House Democrats knew going in that it would be a heavy lift to peel enough Republicans away from their loyalty to party, and set aside fears of Trump’s wrath and backlash from his ardent base.
Even in defeat, and as the first president to stymie a peaceful transition of power or face two impeachments, Trump continues to cast a long shadow over the GOP.
Cruz, Graham and Sen. Mike Lee met several times in a side room with his defense team during the trial, providing legal and strategic advice.
Cruz rejected criticism that such consultations were inappropriate, as they would be in an ordinary courtroom. So did Trump’s lawyers, even as they offered a contradictory claim that the Senate trial lacked the sort of “due process” that a defendant would enjoy in a court of law.
At one point on Saturday, van der Veen insisted that if witnesses were allowed, Vice President Kamala Harris and Speaker Nancy Pelosi would have to appear at his law office in Philadelphia because “that’s the way it work, folks.”

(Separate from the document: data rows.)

Calculated properties

According to PET-OMAD-S (machine-learned potential), Al2CuAuO4 (P-6m2, no. 187) (P = 4 GPa) has a frequency of the lowest Γ-point optical mode (negative values denote imaginary frequencies) of 70.55 1/cm.
According to r2SCAN meta-GGA, In2AsSb (R3m, no. 160) has a frequency of the lowest Γ-point optical mode (negative values denote imaginary frequencies) of 30.10 1/cm.
At the r2SCAN meta-GGA level, AlAg2 (Cm, no. 8) shows a frequency of the lowest Γ-point optical mode (negative values denote imaginary frequencies) of 66.97 1/cm.
As measured, HfO2 (monoclinic, P21/c) has a thermal conductivity of 1.14 W/(m K). As measured, HfO2 (phase not stated) has a thermal conductivity of 1.14 W/(m K) (298 to 698 K). According to DFT (PBEsol), tetragonal HfO2 has a frequency of the lowest Γ-point optical mode (negative values denote imaginary frequencies) of 101.7 1/cm, a κl,avg (300 K) of 5.017 W/(m K), a κph(300 K) perpendicular to the c axis of 5.424 W/(m K), a c-axis κ_lat at 300 K of 4.203 W/(m K) and a directionally averaged lattice thermal conductivity at 300 K without isotope scattering of 5.022 W/(m K).
At the rVV10 level, YLiCl4 (C2/m, no. 12) (+2% strain along [010], no Poisson relaxation) shows a frequency of the lowest Γ-point optical mode (negative values denote imaginary frequencies) of 66.26 1/cm.
According to PET-OMAD-S (machine-learned potential), Sc2YLi3S3Te3 (P31m, no. 157) has a frequency of the lowest Γ-point optical mode (negative values denote imaginary frequencies) of 63.31 1/cm.
At the r2SCAN meta-GGA level, GaZn2W (P4/mmm, no. 123) shows a frequency of the lowest Γ-point optical mode (negative values denote imaginary frequencies) of 129.8 1/cm.
According to WC, β-AgMgSb has a frequency of the lowest Γ-point optical mode (negative values denote imaginary frequencies) of 49.46 1/cm.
Compound, Space group, Theory, Result
NiVO3, P-1, r2SCAN+U, formation energy -1.98 eV per atom
U5Ge4, P6_3/mcm, r2SCAN meta-GGA, "electrons per atom (filled shells, U 6d) 2.6; band centre from the Fermi level (filled shells, U 6d) -2.50 eV; electrons per atom (filled shells, U 5f) 2.9; band centre from the Fermi level (filled shells, U 5f) -0.66 eV; electrons per atom (filled shells, Ge 4s) 1.2; band centre from the Fermi level (filled shells, Ge 4s) -8.12 eV"
Y2Sc4Ni3C3, C2/c, r2SCAN meta-GGA, nearest neighbours (Sc–C) 2.25 Å; nearest neighbours (Y–C) 2.47 Å; nearest neighbours (Sc–Ni) 2.64 Å
CsNaTiF6, Pbcm, r2SCAN meta-GGA, energy above hull 0.0 meV/atom; cohesive energy 4.81 eV/atom; density 3.53 g/cm³
La2OSeF2, P6_3/m, r2SCAN meta-GGA, volume 19.1 Å³ per atom
BaSrAu2Bi2, P-3m1, r2SCAN+rVV10, nearest neighbours (Au–Bi) 2.82 Å; nearest neighbours (Sr–Au) 3.46 Å; nearest neighbours (Ba–Bi) 3.62 Å
Nb6VW2, C2/m, r2SCAN meta-GGA, interband ε2 (3 eV) 19; interband ε2 (5 eV) 22
Zr5Si2As2, Cmce, r2SCAN meta-GGA, unscreened plasma energy of free electrons 2.15 eV; least unscreened plasma energy over polarisations 1.72 eV; lowest plasmon 18.19 eV; sunlight absorbed by an opaque piece 47 %; daylight through a 10 nm film 32 %; width of hyperbolic range 0.00 eV
Ba3Ta4MoO15, P4/mbm, r2SCAN+U, formation energy -3.21 eV per atom
La4RuIr2, C2/m, r2SCAN meta-GGA, absorption of a small sphere in water (400 to 700 nm) 11 μm²/μm³; absorption of a small sphere in water (700 to 1350 nm) 4.3 μm²/μm³
Rb3AcPu2Te6, C2/m, r2SCAN+rVV10 shifted to the HSE06 gap, refractive index at long wavelengths 2.31; electronic permittivity 5.32; refractive index at 589 nm 2.52; birefringence at long wavelengths 0.182; birefringence at 589 nm 0.335; onset of direct absorption at 1 per μm 2.22 eV
YPt4Ag, F-43m, r2SCAN meta-GGA, field gradient Vzz (Y) 0.00 ×10²¹ V/m²; field gradient Vzz (Ag) 0.00 ×10²¹ V/m²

The guffaws from senators on both sides left him flustered.
Van der Veen told senators they can vote to acquit on any of several grounds: belief that an ex-president isn’t subject to the Senate jurisdiction, even though the Senate ruled against that claim 55-45 on Tuesday; that the impeachment was unfair; and that whatever Trump said was protected by his free speech rights.
That sidestepped the substance of the House case – that Trump stoked violence for months by lying about the election, lit the fuse the day of the riot, and proved his ill intent by refusing to call off his supporters or send troops to protect the Capitol, Congress and his own vice president from the mob.
The prosecution relied on the long record of outlandish, anti-democratic rhetoric by Trump, using clip after clip showing his drumbeat of lies about the election and his glorification of political violence.
The day of the riot: “You don’t concede when there’s theft involved.”
The day after Election Day: “They’re trying to steal an election.”
More than a month earlier: “It’s a rigged election – it’s the only way we’re going to lose.”
They showed a clip of former Dallas tea party activist Katrina Pierson, a Trump campaign surrogate, warming up the pre-riot crowd. “They haven’t seen a resistance until they have a seen a patriot fight for their country,” she said.
“This conduct took time,” House manager Dean.